# Your task
Everything from the line containing "energy of formation: 0.22 eV" through the line containing "energy of formation: 1.16 eV" should be repeated exactly, and nothing else from the data.

# Dataset records
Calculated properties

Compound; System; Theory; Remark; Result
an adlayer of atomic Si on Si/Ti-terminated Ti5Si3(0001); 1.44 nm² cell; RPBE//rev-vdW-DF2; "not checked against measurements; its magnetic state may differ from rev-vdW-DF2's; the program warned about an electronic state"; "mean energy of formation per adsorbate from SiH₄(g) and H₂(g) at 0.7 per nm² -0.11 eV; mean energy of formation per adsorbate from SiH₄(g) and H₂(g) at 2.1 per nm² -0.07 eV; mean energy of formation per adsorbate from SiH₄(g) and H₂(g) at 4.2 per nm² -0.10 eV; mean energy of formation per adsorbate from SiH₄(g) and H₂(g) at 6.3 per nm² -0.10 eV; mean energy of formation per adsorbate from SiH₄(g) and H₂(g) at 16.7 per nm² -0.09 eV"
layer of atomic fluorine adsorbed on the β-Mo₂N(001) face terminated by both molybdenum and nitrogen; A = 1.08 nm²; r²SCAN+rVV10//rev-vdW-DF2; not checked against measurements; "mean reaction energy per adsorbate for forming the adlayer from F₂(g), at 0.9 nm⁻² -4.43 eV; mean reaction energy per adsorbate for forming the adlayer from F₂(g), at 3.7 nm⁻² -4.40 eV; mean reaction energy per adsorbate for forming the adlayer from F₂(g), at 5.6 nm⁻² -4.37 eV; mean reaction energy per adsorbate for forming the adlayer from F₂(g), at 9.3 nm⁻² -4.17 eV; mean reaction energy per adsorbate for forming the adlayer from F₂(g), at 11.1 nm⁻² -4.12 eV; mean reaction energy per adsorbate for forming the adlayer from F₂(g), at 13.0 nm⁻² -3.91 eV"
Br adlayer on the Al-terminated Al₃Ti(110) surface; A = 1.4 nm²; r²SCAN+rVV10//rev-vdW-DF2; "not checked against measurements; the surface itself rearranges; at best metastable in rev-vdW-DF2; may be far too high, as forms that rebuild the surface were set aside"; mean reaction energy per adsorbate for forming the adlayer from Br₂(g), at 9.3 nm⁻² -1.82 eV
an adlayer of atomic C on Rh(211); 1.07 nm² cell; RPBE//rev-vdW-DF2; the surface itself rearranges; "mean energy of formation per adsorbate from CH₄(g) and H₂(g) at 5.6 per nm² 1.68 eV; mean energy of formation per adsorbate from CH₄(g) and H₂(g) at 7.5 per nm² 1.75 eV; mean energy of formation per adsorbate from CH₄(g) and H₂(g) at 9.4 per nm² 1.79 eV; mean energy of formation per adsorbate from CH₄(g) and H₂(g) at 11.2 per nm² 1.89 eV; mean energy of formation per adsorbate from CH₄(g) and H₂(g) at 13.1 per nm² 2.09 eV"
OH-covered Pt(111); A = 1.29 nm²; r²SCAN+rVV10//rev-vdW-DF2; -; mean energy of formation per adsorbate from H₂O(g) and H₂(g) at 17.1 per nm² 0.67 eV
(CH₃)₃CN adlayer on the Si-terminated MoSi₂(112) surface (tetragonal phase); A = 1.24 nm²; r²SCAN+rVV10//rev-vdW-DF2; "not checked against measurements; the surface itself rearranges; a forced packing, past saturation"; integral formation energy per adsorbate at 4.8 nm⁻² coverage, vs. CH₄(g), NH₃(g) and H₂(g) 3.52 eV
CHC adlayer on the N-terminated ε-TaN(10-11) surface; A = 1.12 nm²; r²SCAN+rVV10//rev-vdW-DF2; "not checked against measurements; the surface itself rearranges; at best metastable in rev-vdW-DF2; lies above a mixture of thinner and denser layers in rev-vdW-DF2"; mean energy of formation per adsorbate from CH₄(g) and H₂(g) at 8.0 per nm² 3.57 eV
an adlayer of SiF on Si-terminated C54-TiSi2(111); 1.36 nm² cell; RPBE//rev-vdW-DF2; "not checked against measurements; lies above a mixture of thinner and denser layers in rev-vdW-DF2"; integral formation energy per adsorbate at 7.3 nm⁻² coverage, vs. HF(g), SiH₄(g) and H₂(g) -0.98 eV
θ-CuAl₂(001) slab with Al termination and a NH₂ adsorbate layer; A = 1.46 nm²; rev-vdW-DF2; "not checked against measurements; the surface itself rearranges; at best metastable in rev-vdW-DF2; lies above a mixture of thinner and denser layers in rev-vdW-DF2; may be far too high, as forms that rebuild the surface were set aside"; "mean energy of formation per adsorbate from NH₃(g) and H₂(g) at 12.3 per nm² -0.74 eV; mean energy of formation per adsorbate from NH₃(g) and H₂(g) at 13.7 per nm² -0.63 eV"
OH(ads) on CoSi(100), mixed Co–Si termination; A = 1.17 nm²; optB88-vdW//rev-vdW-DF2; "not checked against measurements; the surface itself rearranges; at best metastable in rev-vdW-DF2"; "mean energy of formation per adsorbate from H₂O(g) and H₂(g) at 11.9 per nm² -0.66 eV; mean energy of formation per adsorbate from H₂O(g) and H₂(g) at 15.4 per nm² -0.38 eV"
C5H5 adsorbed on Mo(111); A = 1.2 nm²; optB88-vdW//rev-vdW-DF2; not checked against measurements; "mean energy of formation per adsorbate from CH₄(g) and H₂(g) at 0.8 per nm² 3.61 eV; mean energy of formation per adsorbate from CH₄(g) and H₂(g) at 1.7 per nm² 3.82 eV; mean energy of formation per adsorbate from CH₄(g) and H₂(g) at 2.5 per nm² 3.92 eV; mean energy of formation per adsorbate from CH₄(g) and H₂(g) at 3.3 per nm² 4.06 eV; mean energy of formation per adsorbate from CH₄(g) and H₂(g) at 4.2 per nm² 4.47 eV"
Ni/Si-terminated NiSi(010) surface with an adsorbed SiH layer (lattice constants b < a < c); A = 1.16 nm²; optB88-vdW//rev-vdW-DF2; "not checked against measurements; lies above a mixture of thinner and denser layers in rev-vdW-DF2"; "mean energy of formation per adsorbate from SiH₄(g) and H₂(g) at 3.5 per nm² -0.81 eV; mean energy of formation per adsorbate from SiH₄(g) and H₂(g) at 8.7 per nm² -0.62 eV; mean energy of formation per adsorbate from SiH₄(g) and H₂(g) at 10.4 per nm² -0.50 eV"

...

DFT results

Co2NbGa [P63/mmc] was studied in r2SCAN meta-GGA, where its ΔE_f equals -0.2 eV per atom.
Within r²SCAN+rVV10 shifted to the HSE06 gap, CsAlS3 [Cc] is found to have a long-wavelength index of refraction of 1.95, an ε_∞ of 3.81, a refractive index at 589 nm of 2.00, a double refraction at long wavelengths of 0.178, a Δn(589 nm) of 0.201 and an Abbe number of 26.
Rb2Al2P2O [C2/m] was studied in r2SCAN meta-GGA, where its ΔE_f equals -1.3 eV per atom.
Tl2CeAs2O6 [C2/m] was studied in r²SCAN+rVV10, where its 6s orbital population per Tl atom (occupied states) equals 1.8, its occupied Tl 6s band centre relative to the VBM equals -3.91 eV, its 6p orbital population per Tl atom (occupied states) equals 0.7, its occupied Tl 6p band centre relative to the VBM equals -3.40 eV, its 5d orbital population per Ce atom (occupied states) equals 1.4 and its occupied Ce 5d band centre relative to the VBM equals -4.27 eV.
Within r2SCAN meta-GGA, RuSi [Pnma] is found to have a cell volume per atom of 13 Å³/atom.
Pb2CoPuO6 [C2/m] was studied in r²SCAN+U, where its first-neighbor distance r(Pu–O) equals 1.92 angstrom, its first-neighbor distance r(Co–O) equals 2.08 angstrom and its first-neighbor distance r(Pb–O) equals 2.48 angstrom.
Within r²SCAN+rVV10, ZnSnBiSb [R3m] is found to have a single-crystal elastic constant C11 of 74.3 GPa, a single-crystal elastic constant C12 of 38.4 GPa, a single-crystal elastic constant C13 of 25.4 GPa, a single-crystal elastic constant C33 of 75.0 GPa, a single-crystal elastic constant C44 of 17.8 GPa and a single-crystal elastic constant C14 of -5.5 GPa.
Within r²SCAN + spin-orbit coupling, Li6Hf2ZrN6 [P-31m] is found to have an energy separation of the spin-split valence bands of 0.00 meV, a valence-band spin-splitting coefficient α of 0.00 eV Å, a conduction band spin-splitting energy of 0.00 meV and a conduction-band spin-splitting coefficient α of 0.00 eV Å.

...

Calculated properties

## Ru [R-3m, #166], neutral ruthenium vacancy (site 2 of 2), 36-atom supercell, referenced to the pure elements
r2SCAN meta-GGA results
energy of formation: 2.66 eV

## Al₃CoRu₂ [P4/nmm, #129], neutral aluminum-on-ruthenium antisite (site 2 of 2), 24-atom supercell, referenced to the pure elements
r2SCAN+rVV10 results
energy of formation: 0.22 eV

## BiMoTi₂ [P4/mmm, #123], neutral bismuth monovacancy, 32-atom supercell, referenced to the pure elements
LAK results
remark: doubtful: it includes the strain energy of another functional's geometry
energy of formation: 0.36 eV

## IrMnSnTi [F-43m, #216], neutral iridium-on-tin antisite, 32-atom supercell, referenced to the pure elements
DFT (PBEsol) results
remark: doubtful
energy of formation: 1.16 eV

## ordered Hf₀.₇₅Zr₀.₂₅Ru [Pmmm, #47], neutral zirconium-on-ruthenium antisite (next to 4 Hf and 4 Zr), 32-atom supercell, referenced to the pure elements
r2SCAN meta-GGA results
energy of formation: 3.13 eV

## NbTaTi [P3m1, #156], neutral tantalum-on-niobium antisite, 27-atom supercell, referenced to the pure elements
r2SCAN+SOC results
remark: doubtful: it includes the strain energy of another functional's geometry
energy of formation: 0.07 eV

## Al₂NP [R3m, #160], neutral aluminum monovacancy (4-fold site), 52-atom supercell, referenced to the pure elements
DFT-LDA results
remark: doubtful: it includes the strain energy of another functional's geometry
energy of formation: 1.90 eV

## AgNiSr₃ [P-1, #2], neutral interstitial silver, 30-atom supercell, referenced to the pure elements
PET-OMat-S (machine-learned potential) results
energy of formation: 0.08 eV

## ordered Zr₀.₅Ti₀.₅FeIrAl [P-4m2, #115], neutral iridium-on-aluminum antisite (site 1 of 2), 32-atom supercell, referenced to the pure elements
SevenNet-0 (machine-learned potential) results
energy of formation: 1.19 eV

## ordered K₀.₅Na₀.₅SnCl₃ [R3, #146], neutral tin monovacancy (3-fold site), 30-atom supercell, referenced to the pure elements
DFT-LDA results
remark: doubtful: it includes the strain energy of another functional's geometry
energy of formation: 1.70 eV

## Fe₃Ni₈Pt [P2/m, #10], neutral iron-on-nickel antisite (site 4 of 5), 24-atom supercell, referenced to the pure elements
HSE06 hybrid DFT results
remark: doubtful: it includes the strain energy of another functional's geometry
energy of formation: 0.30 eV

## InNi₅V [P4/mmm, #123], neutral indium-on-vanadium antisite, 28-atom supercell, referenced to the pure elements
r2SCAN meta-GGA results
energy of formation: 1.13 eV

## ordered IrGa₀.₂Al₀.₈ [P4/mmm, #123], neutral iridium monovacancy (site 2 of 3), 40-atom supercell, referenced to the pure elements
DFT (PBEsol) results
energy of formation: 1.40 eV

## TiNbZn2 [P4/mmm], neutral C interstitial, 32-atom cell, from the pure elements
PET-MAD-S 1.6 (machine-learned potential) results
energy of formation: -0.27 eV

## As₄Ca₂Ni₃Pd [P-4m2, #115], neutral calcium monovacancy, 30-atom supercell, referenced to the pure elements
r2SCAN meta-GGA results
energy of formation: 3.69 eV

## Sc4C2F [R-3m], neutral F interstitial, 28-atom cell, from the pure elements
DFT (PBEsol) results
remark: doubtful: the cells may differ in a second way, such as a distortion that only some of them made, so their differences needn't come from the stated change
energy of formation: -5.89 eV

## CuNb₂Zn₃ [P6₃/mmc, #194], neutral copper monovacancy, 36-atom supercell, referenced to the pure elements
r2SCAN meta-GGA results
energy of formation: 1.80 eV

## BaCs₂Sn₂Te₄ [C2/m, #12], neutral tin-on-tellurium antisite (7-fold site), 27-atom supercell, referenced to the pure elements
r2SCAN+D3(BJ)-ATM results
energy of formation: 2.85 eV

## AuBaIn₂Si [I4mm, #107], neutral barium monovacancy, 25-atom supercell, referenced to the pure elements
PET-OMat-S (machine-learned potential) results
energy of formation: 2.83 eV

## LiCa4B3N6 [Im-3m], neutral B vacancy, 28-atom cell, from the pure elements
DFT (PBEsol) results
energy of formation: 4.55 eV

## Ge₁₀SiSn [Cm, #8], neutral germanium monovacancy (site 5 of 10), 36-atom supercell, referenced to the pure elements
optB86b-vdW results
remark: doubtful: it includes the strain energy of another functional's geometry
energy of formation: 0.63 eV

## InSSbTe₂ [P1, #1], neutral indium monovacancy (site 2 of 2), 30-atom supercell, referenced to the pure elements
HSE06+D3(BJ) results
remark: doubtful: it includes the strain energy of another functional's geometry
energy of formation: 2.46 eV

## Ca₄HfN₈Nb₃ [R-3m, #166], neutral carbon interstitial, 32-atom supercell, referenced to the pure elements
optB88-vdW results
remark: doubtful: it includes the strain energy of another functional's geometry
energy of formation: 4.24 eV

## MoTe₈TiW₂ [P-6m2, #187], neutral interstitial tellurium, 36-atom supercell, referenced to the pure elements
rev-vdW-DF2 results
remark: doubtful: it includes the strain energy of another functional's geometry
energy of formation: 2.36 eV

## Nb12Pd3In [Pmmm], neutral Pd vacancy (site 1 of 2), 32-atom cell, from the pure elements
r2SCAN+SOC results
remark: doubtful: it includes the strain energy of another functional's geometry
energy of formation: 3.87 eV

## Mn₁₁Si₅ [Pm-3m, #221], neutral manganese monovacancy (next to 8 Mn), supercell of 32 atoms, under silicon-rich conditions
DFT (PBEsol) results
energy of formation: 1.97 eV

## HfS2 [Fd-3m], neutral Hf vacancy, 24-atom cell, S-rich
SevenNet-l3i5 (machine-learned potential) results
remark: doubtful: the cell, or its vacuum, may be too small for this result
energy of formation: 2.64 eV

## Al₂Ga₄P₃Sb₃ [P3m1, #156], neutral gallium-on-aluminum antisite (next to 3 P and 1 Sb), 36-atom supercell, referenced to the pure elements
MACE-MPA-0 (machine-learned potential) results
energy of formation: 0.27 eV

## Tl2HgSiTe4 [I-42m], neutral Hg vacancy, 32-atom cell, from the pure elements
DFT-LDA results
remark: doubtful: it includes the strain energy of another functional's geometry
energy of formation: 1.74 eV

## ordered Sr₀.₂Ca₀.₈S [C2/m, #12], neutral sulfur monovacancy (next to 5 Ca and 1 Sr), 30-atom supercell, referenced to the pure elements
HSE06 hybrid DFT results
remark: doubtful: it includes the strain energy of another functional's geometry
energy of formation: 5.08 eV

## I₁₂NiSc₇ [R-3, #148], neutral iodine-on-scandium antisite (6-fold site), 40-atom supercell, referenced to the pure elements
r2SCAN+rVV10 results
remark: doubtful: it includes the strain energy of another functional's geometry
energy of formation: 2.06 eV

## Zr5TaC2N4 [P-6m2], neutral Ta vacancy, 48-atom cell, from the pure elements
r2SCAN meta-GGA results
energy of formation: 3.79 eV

# Solution for this problem
energy of formation: 0.22 eV

## BiMoTi₂ [P4/mmm, #123], neutral bismuth monovacancy, 32-atom supercell, referenced to the pure elements
LAK results
remark: doubtful: it includes the strain energy of another functional's geometry
energy of formation: 0.36 eV

## IrMnSnTi [F-43m, #216], neutral iridium-on-tin antisite, 32-atom supercell, referenced to the pure elements
DFT (PBEsol) results
remark: doubtful
energy of formation: 1.16 eV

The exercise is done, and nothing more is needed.